In "Dark Frontier", the Borg did make the effort to get everybody who tried to escape from the target planet. And there's no real reason why they couldn't have done that: they had plenty of ships of their own, capable of superior speed and aggression. If a thousand refugee ships launched, the Borg would simply pick the biggest and fastest fifty during the first five minutes, the next biggest and fastest hundred during the next ten minutes, and the small and slow remaining craft during the following hours.

They wouldn't get those members of the species who were elsewhere to begin with, but my point was that Guinan must have been one of those.

...Of course, a smart species abandons its planet at the first sign of the Borg, not when they come for the final harvest, thus explaining some of the refugee waves. ;)

Timo Saloniemi
The Borg are not all powerful.


There is absolutely no way to capture every last single person fleeing from a planet. Nobody in the Trek universe has rescources like that.

In "Dark Frontier" Seven also told the refugees not to move their ship until the Borg left. They paniced and started their warp engines too soon. If they hadn't the Borg wouldn't have detected them at all. Further proof the Borg don't get everybody.
 
There is absolutely no way to capture every last single person fleeing from a planet. Nobody in the Trek universe has rescources like that.
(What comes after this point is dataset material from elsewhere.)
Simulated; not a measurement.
{"formula": "C12H13N2O8V", "space_group": "P-1", "property": "band gap", "method": {"name": "HSE06, without phonons or spin–orbit coupling, but for the values that name the coupling", "program": "dft", "known_error": "In our tests on crystals of molecules or rare-gas atoms, HSE06's gap was 2 to 4.6 eV narrower than our G₀W₀'s and 3.8 narrower than one measured band gap, though 0.3 above one edge of absorption."}, "notes": ["HSE06's band edges were sought on its k-mesh, at points where the ground state's bands lie at or near their edges, and where its own levels pointed to a narrower gap. So a place that symmetry doesn't fix is usually taken from those bands, and is only rough.", "Coordinates of k are in the reciprocal axes of the conventional cell."], "values": {"band_gap_eV": 4.4, "gap_type": "indirect", "valence_top_at": "near k = (0.33, 0, 0)", "conduction_bottom_at": "Γ", "least_direct_gap_eV": 4.45, "least_direct_gap_at": "Γ", "band_gap_with_spin_orbit_eV": 4.4}, "structure": {"cell": {"a": 6.547, "b": 8.048, "c": 13.607, "alpha": 103.74, "beta": 97.57, "gamma": 96.06}, "sites": [["N", "2i", 0.2079, 0.3808, 0.3766], ["N", "2i", 0.2758, 0.4704, 0.9108], ["H", "2i", 0.0917, 0.0677, 0.8799], ["H", "2i", 0.1493, 0.9504, 0.295], ["H", "2i", 0.2046, -0.015, 0.4843], ["H", "2i", 0.2048, 0.4477, 0.0509], ["H", "2i", 0.2555, 0.2805, 0.6023], ["H", "2i", 0.2527, 0.3337, 0.8858], ["H", "2i", 0.2461, 0.0756, 0.8024], ["H", "2i", 0.2339, 0.7689, 0.1208], ["H", "2i", 0.3181, 0.9585, 0.0061], ["H", "2i", 0.353, 0.5, 0.7731], ["H", "2i", 0.3353, 0.8849, 0.6602], ["H", "2i", 0.39, 0.8244, 0.8314], ["H", "2i", 0.4299, 0.0842, 0.6864], ["V", "2i", 0.2109, 0.5983, 0.3168], ["C", "2i", 0.1568, 0.2375, 0.2034], ["C", "2i", 0.1763, 0.0774, 0.3478], ["C", "2i", 0.1792, 0.2251, 0.3121], ["C", "2i", 0.2049, 0.0975, 0.4534], ["C", "2i", 0.2347, 0.262, 0.5201], ["C", "2i", 0.2361, 0.4026, 0.4777], ["C", "2i", 0.2433, 0.5383, 0.0064], ["C", "2i", 0.2598, 0.7151, 0.0434], ["C", "2i", 0.2723, 0.5913, 0.5313], ["C", "2i", 0.3108, 0.8198, 0.9799], ["C", "2i", 0.3295, 0.5679, 0.8484], ["C", "2i", 0.3491, 0.7455, 0.8821], ["O", "2i", 0.0034, 0.6805, 0.2903], ["O", "2i", 0.1298, 0.1108, 0.13], ["O", "2i", 0.1708, 0.3969, 0.1969], ["O", "2i", 0.2233, 0.1284, 0.8729], ["O", "2i", 0.2604, 0.6886, 0.4679], ["O", "2i", 0.3119, 0.6449, 0.6251], ["O", "2i", 0.3075, 1.0028, 0.6854], ["O", "2i", 0.4114, 0.71, 0.2918]], "relaxed_in": "r²SCAN+rVV10", "starting_structure": "a measured one from the Crystallography Open Database"}, "ground_state": {"method": "r²SCAN+rVV10", "program": "dft", "energy_above_hull_meV_per_atom": 180, "band_gap_eV": 3.31, "magnetic_order": "none"}, "notes_on_the_results": {"notes": ["Spin–orbit coupling doesn't change the gap in r²SCAN on this structure, and so is taken not to change HSE06's.", "The remaining notes are on the crystal's structure and ground state.", "Its volume ends 5% smaller than in the measured structure from which it began. The calculation leaves out thermal and zero-point expansion."]}, "run_times": {"this_property": ["HSE06 single point with band energies (72 atoms, 12 k-points, bands at 6 k-points): 54 s on 32 vCPUs (Intel Xeon).", "r²SCAN single point, 2 runs (72 atoms): 13 s (18 k-points) and 42 s (72 k-points) on 16 vCPUs (Intel Xeon).", "r²SCAN single point with band energies, 2 runs (72 atoms, 18 k-points): 47 s (bands at 109 k-points) and 50 s (bands at 51 k-points) on 16 vCPUs (Intel Xeon).", "r²SCAN+SOC single point with band energies (72 atoms, 18 k-points, with a search for the band edges over many further k-points): 72 s on 16 vCPUs (Intel Xeon).", "Together these used 89 vCPU-minutes.", "Of these, the runs added for a study of the band edges with spin–orbit coupling (methods run: r²SCAN, r²SCAN+SOC) used 60 vCPU-minutes.", "A calculation may also rest on runs that weren't added for it."]}}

That would depend on how much starflight resources the average Trek planet actually possesses. Does everybody have a personal interstellar craft? Not in the Federation, at least! Even a professional adventurer like Vash has to buy tickets on a commercial ferry. How many refugee vessels would a planet of billions actually manage to launch? Thousands or tens of thousands? Hardly millions. Even a primitive opponent like a Klingon fleet might be able to intercept those attempting to escape, and would stand a good chance of destroying most of the evacuation vessels on the ground or in the atmosphere already.
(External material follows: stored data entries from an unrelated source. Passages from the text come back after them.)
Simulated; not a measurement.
{"formula": "VZn", "space_group": "P2_1/m", "property": "plasma frequency and Fermi velocity", "method": {"name": "r²SCAN", "program": "The DFT code and BoltzTraP2 26.3.1", "known_error": "In our tests on 28 metals, its plasma frequencies missed the measured ones by 13% in the median and were mostly too high, most of all in the magnets Fe and FeSn, at 1.7 and 2.6 times the measured."}, "notes": ["BoltzTraP2 interpolated the bands from 476 irreducible k-points. The sums over the Fermi surface are at 300 K, without spin–orbit coupling. The plasma frequency is Drude's, unscreened. All electrons are taken to have one mean free path λ, which isn't calculated. Correlations that make electrons heavier are left out.", "These are the figures of the magnetic order that is given, and can change much with that order.", "The remaining notes are on the crystal's structure and ground state.", "r²SCAN can give a metal moments that are too large, or that the real one lacks, and can choose the wrong order."], "values": {"plasma_frequency_eV": 1.96, "rms_fermi_velocity_1e5_m_per_s": 1.9, "resistivity_times_mean_free_path_1e-16_ohm_m2": 27.1, "lowest_plasma_frequency_eV": 1.21, "highest_plasma_frequency_eV": 2.86, "resistivity_times_mean_free_path_along_best_axis_1e-16_ohm_m2": 13.6, "resistivity_times_mean_free_path_along_worst_axis_1e-16_ohm_m2": 61.3}, "structure": {"cell": {"a": 5.294, "b": 4.278, "c": 7.655, "beta": 107.08}, "sites": [["V", "2e", 0.0366, 0.25, 0.4177], ["V", "2e", 0.5425, 0.25, 0.4383], ["V", "2e", 0.8789, 0.25, 0.7425], ["Zn", "2e", 0.231, 0.25, 0.0946], ["Zn", "2e", 0.3776, 0.25, 0.7489], ["Zn", "2e", 0.7336, 0.25, 0.0811]], "relaxed_in": "r²SCAN", "starting_structure": "a calculated one from the Open Quantum Materials Database"}, "ground_state": {"method": "r²SCAN", "program": "dft", "energy_above_hull_meV_per_atom": 71, "magnetic_order": "antiferromagnetic"}, "notes_on_the_results": {"notes": ["The plasma frequency is 2.86 eV along b, 1.36 at 4° from a and 1.21 at 4° from the normal to the ab plane, with a root mean square of 1.96. On their own k-mesh, these sums have 0.56 states per eV and atom at the Fermi level.", "The resistivity times λ is 13.6 × 10⁻¹⁶ Ω m² along b, 47.4 at 2° from the normal to the bc plane and 61.3 at 2° from c, with a harmonic mean of 27.1.", "The remaining notes are on the crystal's structure and ground state.", "Another structure of this formula, one from Alexandria in space group Cmme, lies 49 meV per atom below the crystal."]}, "run_times": {"this_property": ["r²SCAN single point with band energies, 5 runs (24 atoms, 288 k-points, spin-polarised): from 47 s (bands at 72 k-points) to 1.7 min (bands at 320 k-points) on 16 vCPUs (AMD EPYC), summing to 6.7 min.", "BoltzTraP2, band interpolation and Boltzmann transport, 3 runs (24 atoms, 22 bands): from 5 s (72 irreducible k-points) to 9 s (476 irreducible k-points) on 4 vCPUs (AMD EPYC), summing to 21 s.", "Together these used 1.8 vCPU-hours."]}}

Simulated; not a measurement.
{"formula": "ScCoRuIn", "space_group": "F-43m", "property": "Mössbauer parameters", "of": {"nucleus": "99Ru"}, "method": {"name": "r²SCAN", "program": "dft", "known_error": "In our tests its isomer shifts missed 11 measured ones by 0.06 mm/s on average, of a range of 1.9."}, "notes": ["The parameters are for atoms at rest. Velocities are for the γ ray of 89.4 keV. The coupling is eQVzz, for the excited level's tabulated quadrupole moment Q of +231 mb (Stone, IAEA, INDC(NDS)-0833, 2021).", "The hyperfine field rests on the calculated magnetic order, leaves out its orbital and dipolar parts, which can be as large, and isn't given as a value. In our tests on two oxides, with parallel spins, it was 0.9 and 2.9 times the measured one.", "The isomer shift is against Ru metal, from the density at the nucleus by a straight line that is fitted to the measured shifts of 11 sites. Four of those are complex ions, which we calculated in salts of our own choice. We haven't compared this nucleus's calculated couplings with measured ones.", "Spin–orbit coupling is left out, which can move the gradients at and beside In. In our tests it moved some heavy elements' by next to nothing, and Bi's in Bi₂Se₃ by over half.", "The gradients are those of the magnetic state, whose order, uneven filling of the orbitals or slight distortion can give a site a gradient or an asymmetry that the structure's symmetry forbids.", "The remaining notes are on the crystal's structure and ground state.", "r²SCAN puts the magnetic metals Cr, Fe and Co too low in energy beside many of their compounds, so one that has been made can seem unstable, most of all where that element is among its competing phases.", "r²SCAN can give a metal moments that are too large, or that the real one lacks, and can choose the wrong order."], "caution": "The crystal's structure or ground state is in some doubt; see the notes after the results.", "structure": {"cell": {"a": 6.352}, "sites": [["Sc", "4a", 0, 0, 0], ["Co", "4c", 0.25, 0.25, 0.25], ["Ru", "4d", 0.75, 0.75, 0.75], ["In", "4b", 0.5, 0.5, 0.5]], "relaxed_in": "r²SCAN", "starting_structure": "a calculated one from the Open Quantum Materials Database"}, "values": {"sites": {"Ru": {"isomer_shift_mm_per_s": -0.4, "quadrupole_coupling_mm_per_s": -0.07, "Vzz_1e21_V_per_m2": -0.88, "asymmetry": 0, "Vzz_axis": "along ⟨111⟩ (along its bonds to In and Sc)", "contact_hyperfine_field_T": null}}}, "ground_state": {"method": "r²SCAN", "program": "dft", "energy_above_hull_meV_per_atom": 119, "magnetic_order": "antiferromagnetic"}, "notes_on_the_results": {"notes": ["At Ru the calculation gives a contact hyperfine field of size 1.3 T.", "By Löwdin's projections, Ru's d orbitals hold 7.67 electrons, and dxy + dx²−y² − (dxz + dyz)/2 − dz² is −0.01, with z along the axis of Vzz. These counts move charge from anions to cations, so they compare only between sites with like neighbours, and to about 0.03 electron. A positive imbalance makes Vzz more positive, but uneven p orbitals, which aren't counted, often outweigh it.", "The structure's symmetry would allow no gradient at Ru, but the magnetic order, or a distortion too slight to be shown, breaks that symmetry.", "The remaining notes are on the crystal's structure and ground state.", "In its magnetic order, a distortion strains the crystal by up to 0.2%, which is averaged out in the structure that is given."]}, "run_times": {"this_property": ["r²SCAN single point with electric field gradients, 2 runs (8 atoms, spin-polarised): 51 s (2,916 k-points) and 58 s (1,372 k-points) on 16 vCPUs (Intel Xeon).", "r²SCAN single point (8 atoms, 864 k-points, spin-polarised): 31 s on 16 vCPUs (Intel Xeon).", "Together these used 37 vCPU-minutes."]}}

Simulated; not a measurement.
{"formula": "Hg3(PO4)Cl", "space_group": "P2_13", "property": "band gap under pressure", "method": {"name": "r²SCAN, from cells of slightly less and more volume with the shape and atoms relaxed, at 0 K", "program": "dft", "known_error": "In our tests of r²SCAN on nine mostly stiff crystals without moments, the gap's dE/d ln V was on average 1.0 eV from the measured one and its dE/dP 7 meV per GPa, though a soft crystal's error per GPa can be many times that."}, "notes": ["The slopes leave out spin–orbit coupling, which can change them.", "The remaining notes are on the crystal's structure and ground state.", "The gap in r²SCAN is typically 20 to 30% too narrow, by our tests."], "caution": "Some of these results are doubtful; see the notes after them.", "structure": {"cell": {"a": 8.348}, "sites": [["Hg", "12b", 0.0506, 0.3966, 0.3524], ["P", "4a", 0.4804, 0.4804, 0.4804], ["O", "4a", 0.375, 0.375, 0.375], ["O", "12b", 0.0942, 0.1212, 0.4107], ["Cl", "4a", 0.734, 0.734, 0.734]], "relaxed_in": "r²SCAN", "starting_structure": "a measured one from the Crystallography Open Database"}, "values": {"gap_slope_with_pressure_meV_per_GPa": 41.9, "gap_slope_with_log_volume_eV": -2.98, "least_direct_gap_slope_with_log_volume_eV": -2.99, "hydrostatic_bulk_modulus_GPa": 71.1}, "ground_state": {"method": "r²SCAN", "program": "dft", "energy_above_hull_meV_per_atom": 6, "band_gap_eV": 2.85, "band_gap_with_spin_orbit_eV": 2.82, "magnetic_order": "none"}, "notes_on_the_results": {"notes": ["With 2% less and more volume (steps of 0.02 in ln V), and the shape and atoms relaxed, the pressure changes by +1.47 and −1.37 GPa, which is a bulk modulus of 71.1 GPa.", "The r²SCAN gap changes by +59 meV when squeezed and by −60 meV when stretched, so dE/d ln V is −2.98 eV and dE/dP is 41.9 meV per GPa.", "The least direct gap changes by +59 meV when squeezed and by −60 meV when stretched, so its dE/d ln V is −2.99 eV and its dE/dP is 42.0 meV per GPa.", "Its elastic constants didn't settle whether the structure is mechanically stable, and these results are for it with its symmetry kept."]}, "run_times": {"this_property": ["r²SCAN relaxation in a fixed cell, 3 runs (36 atoms, 5×5×5 k-mesh): from 21 s (1 step) to 79 s (6 steps) on 16 vCPUs, summing to 2.7 min.", "r²SCAN single point with band energies, 3 runs (36 atoms, 3×3×3 k-mesh, bands at 11 k-points): 14 to 15 s each on 16 vCPUs (AMD EPYC), summing to 44 s.", "Together these used 55 vCPU-minutes."]}}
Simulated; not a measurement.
{"formula": "Cr3MnPt12", "space_group": "P4/mmm", "property": "Bader charges", "method": {"name": "r²SCAN, with Bader's analysis of the density", "program": "our DFT code", "known_error": "In our tests on over 100 crystals, our DFT code's and VASP's mean charges of an element differed by 0.01 e in the median, and by about 0.3 e at most, in perchlorates, where our DFT code's match a calculation with all the electrons."}, "notes": ["A Bader charge is not an oxidation state: in a salt it's usually smaller, and in an alloy it also counts how the atoms share the space.", "Our own script averages the atoms' charges, and gives any maximum of the density on a bond between two like atoms of a non-metal or metalloid to those atoms.", "Electrons between the atoms, as in an electride, count as an atom's unless the density has a maximum there.", "The values leave out spin–orbit coupling.", "The remaining notes are on the crystal's structure and ground state.", "A non-collinear magnetic order, of which none was calculated, may be lower.", "r²SCAN can give a metal moments that are too large, or that the real one lacks, and can choose the wrong order."], "caution": "The crystal's structure or ground state is in some doubt; see the notes after the results.", "structure": {"cell": {"a": 3.906, "c": 15.587}, "sites": [["Cr", "1a", 0, 0, 0], ["Cr", "2g", 0, 0, 0.2494], ["Mn", "1b", 0, 0, 0.5], ["Pt", "1c", 0.5, 0.5, 0], ["Pt", "1d", 0.5, 0.5, 0.5], ["Pt", "2h", 0.5, 0.5, 0.2495], ["Pt", "4i", 0, 0.5, 0.1249], ["Pt", "4i", 0, 0.5, 0.374]], "relaxed_in": "r²SCAN", "starting_structure": "a guess, made by putting other elements into another crystal's structure, and relaxing or resizing it with learned potentials"}, "values": {"mean_charges_e": {"Cr": 1.19, "Mn": 1.12, "Pt": -0.39}, "mean_basin_volumes_Å3": {"Cr": 9.4, "Mn": 9.6, "Pt": 16.7}}, "ground_state": {"method": "r²SCAN", "program": "our DFT code", "energy_above_hull_meV_per_atom": 0, "magnetic_order": "antiferromagnetic"}, "notes_on_the_results": {"notes": ["The remaining notes are on the crystal's structure and ground state.", "In its magnetic order, a distortion strains the crystal by up to 0.3% and shifts atoms by up to 0.04 Å, which is averaged out in the structure that is given."]}, "run_times": {"this_property": ["Our DFT code, r²SCAN single point with Bader charges (64 atoms, 216 k-points, spin-polarised): 12 min on 32 vCPUs (Intel Xeon)."]}}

Granted that some could slip away even from the Borg. And certainly a culture capable of launching interstellar refugees from the planet under siege would also be likely to already have expatriates all across the galaxy to perpetuate the species. But as far as Guinan's flight goes, she herself claims in "Q Who?" that

Guinan: "I wasn't there personally, but from what I'm told, they swarmed through our system. And when they left, there was little or nothing left of my people."

and

Guinan: "They don't do that [openly attack] individually. It's not their way. When they decide to come, they're going to come in force. They don't do anything piecemeal."

This would seem to support the idea that Guinan knows little about the Borg beyond their conventional qualities: mighty foe, attacks with lots of brute force, doesn't listen to reason. Not the sort of information that would scream "Borg!" to Starfleet interrogators, or create a connection with the critters encountered in ENT "Regeneration".